Information about historic murder trial tightly controlled by Chinese authorities
"The Chinese people are deprived of access to any independent information about what now appears to be one of the biggest political scandals of the decade," the press freedom organization said.
"Aware of the huge media interest in Gu Kailai's trial, the authorities are cleverly using a combination of straightforward censorship and information management, confirming that they have become masters of this game. Thus they ensure that only the official version emerges and any criticism is contained, with no fallout on the party as a whole as it prepares for its 18th Congress."
The trial of Gu and her alleged associates opened in the eastern city of Hefei on 9 August. The hearing was held in camera: no local or international media were allowed to attend. When it opened, the main newspapers were ordered not to mention the subject. On the second day, the official New China News Agency began publishing reports, the only source that media organizations were allowed to use.
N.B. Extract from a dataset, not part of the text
| Crystal | Space group | Case | Theory | DOS within ~0.4 eV of EF [states/eV per atom] |
|---|---|---|---|---|
| HfNi2Si2 | I4/mmm, No. 139 | manganese on the nickel site, 1 out of 10 | r²SCAN-L | 0.540 |
| LaScAl4 | F-43m, No. 216 | - | r²SCAN | 0.563 |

Foreign correspondents were accommodated in the Swan Lake Hotel, next door to the law courts, where they have been kept under police supervision. A journalist from Hong Kong was violently beaten by a plainclothes officer as he tried to film a demonstrator outside the court. The Hong Kong Journalists Association made an official protest but the Chinese authorities have offered no apology.
Censorship was also tightened on the Internet, where the names of the main protagonists, Gu Kailai, Bo Xilai and Neil Heywood, were filtered out. However, a few Internet users were able to circumvent the censors, in particular on micro blogging sites. The French news agency Agence France-Presse quoted someone called A'bang-Kunshou as denouncing "a political trial and a trial for the privileged", and Ran Ran Shou who said "the Hefei trial is a sham".
Bo Xilai was the Communist Party chief of Chongqing city in Sichuan province and a member of the Politburo. His wife is accused of murdering British businessman Neil Heywood by poisoning him with arsenic in November last year. Gu, 53, is a former prominent international lawyer. Her husband has been held incommunicado and his fate is not known. His disgrace marked a turning point in the power struggle within the party leadership, which is due to be replaced at the 18th Congress in October.
China is ranked 174th of 179 countries in the 2011-2012 World Press Freedom Index compiled by Reporters Without Borders and is classified as an "Internet enemy" by the organization.